## WHAT THE TASK REQUIRES:
Starting with the line that contains "GGA-PBEsol, doubtful, density" and stopping after the line that contains "9.3 Å thick", copy the entries below exactly. Include nothing else.

(Saved data entries)
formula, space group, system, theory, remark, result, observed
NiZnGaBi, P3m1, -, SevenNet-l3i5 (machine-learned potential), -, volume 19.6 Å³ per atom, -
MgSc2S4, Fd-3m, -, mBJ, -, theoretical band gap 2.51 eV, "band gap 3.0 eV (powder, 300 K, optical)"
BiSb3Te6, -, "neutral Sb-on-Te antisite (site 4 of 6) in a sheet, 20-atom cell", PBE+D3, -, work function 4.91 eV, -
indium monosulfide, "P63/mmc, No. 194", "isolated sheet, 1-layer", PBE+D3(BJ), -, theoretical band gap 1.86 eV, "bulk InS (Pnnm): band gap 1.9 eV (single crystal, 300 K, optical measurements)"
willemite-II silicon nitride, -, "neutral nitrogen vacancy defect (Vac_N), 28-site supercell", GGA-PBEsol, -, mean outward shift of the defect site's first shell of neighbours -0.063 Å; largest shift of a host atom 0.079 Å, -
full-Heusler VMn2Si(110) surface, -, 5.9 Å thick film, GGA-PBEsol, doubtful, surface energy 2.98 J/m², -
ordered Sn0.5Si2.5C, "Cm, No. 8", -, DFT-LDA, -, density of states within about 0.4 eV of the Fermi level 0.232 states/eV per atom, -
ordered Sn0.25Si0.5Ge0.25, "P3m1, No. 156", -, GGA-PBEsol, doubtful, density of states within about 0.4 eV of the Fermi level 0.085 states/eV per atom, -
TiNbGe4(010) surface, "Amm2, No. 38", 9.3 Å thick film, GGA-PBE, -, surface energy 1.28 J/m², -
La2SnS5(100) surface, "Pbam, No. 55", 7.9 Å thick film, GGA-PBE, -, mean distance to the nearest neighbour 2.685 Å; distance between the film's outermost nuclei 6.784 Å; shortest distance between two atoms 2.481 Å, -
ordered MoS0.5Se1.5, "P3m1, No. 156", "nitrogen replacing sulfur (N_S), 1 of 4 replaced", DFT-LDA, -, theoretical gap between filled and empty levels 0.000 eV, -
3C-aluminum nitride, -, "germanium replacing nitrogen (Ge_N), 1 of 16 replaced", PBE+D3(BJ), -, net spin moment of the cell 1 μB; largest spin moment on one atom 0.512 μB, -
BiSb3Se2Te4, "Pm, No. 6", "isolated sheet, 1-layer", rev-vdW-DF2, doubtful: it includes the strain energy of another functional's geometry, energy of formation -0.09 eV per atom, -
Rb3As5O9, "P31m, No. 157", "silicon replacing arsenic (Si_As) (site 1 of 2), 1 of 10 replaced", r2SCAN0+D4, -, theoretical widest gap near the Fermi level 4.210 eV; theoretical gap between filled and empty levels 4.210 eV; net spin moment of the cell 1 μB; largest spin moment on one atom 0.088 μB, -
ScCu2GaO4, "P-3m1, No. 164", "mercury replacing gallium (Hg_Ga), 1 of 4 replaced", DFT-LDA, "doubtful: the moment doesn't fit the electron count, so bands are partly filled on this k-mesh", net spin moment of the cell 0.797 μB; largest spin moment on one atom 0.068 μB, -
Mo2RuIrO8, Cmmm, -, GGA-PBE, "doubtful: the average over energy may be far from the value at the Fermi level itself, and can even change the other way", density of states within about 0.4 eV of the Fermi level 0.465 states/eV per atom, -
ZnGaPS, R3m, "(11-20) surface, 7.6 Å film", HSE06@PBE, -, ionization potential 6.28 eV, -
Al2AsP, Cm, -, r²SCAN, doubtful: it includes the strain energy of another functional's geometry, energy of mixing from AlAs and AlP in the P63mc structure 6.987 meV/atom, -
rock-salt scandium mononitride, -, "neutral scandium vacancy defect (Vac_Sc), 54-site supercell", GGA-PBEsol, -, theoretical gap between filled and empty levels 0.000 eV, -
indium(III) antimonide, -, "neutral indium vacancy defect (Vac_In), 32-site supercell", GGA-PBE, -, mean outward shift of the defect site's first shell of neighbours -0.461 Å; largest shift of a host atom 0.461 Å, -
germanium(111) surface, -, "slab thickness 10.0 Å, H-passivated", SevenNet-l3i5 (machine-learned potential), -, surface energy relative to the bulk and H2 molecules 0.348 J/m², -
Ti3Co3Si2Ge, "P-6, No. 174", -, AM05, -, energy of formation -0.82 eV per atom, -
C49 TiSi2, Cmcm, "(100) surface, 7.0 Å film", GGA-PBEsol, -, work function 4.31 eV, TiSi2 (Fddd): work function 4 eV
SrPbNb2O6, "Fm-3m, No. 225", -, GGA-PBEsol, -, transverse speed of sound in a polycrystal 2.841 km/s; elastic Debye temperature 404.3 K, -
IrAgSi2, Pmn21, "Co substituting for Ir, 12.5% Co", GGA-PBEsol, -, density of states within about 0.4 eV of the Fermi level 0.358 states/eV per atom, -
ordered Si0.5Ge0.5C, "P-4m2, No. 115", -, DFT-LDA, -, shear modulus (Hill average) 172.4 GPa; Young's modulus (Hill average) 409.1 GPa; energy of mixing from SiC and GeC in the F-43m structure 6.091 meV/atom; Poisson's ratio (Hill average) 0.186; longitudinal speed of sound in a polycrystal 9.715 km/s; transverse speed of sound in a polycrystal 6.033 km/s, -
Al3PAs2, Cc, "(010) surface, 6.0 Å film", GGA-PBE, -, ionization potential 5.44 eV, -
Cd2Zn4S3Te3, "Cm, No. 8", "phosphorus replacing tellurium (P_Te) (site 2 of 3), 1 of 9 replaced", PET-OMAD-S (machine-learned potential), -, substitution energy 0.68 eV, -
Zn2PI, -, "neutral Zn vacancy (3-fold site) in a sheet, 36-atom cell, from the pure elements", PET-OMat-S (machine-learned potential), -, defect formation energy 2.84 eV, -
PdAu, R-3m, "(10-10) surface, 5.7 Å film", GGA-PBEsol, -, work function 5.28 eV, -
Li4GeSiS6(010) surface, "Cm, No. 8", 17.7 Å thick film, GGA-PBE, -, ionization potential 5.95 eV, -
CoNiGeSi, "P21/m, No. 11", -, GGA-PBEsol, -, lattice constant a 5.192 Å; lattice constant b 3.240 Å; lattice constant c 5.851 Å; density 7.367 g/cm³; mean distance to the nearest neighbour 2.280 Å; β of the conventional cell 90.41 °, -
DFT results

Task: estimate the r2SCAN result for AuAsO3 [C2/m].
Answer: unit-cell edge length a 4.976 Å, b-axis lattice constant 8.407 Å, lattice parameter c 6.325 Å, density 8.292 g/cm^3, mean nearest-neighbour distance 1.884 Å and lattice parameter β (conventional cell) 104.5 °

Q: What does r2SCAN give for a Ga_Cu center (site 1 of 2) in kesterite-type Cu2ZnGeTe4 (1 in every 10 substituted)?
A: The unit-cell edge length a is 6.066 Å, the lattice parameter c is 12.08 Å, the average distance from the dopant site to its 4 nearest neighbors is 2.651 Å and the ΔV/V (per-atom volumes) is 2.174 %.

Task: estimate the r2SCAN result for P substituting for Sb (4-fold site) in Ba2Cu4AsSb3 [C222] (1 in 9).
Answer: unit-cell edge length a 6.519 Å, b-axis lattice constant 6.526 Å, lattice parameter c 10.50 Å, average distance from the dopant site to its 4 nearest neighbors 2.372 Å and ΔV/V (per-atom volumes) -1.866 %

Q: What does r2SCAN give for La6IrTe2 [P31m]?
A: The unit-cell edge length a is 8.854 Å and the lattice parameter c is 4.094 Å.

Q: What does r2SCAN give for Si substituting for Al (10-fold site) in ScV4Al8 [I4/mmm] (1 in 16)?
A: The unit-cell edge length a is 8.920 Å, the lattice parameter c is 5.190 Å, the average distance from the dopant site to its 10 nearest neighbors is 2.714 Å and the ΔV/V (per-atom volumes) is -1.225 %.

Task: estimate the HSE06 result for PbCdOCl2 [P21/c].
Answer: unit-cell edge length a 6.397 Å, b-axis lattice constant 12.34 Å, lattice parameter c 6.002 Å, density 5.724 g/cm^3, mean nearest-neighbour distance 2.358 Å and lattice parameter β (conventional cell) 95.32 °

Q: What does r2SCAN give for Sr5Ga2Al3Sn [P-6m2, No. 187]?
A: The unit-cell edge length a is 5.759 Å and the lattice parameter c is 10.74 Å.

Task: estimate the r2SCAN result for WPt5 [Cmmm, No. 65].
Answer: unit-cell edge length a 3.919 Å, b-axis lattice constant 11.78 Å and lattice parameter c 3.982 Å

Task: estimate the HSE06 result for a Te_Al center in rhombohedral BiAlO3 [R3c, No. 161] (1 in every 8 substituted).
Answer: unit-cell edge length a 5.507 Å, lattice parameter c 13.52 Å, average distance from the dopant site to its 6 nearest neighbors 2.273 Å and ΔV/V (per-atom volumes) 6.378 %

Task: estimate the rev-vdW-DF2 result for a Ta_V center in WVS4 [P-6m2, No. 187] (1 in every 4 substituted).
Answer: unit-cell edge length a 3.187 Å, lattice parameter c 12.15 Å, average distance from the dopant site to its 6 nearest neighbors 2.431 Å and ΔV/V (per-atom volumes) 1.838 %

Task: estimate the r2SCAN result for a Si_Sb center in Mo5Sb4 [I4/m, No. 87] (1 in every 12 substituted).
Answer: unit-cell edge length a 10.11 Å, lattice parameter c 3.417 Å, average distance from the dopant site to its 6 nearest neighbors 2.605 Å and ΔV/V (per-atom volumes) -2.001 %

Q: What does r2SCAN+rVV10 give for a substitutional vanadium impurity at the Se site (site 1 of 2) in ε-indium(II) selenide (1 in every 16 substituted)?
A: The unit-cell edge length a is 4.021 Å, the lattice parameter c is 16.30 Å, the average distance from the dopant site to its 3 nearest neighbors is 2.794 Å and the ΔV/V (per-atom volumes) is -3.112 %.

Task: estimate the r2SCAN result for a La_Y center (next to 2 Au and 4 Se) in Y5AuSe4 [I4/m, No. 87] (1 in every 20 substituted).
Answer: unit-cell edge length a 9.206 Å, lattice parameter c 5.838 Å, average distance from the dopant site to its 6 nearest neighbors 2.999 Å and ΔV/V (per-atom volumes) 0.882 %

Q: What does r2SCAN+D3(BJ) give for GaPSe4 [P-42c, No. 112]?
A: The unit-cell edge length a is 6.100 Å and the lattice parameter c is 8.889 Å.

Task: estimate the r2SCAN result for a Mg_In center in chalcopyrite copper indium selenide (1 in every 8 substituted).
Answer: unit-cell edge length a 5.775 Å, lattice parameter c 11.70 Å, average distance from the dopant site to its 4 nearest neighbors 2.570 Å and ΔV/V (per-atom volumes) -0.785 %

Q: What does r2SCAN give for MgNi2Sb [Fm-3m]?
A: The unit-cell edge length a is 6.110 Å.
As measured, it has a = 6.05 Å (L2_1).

## RESPONSE BOX:
ordered Sn0.25Si0.5Ge0.25, "P3m1, No. 156", -, GGA-PBEsol, doubtful, density of states within about 0.4 eV of the Fermi level 0.085 states/eV per atom, -
TiNbGe4(010) surface, "Amm2, No. 38", 9.3 Å thick film, GGA-PBE, -, surface energy 1.28 J/m², -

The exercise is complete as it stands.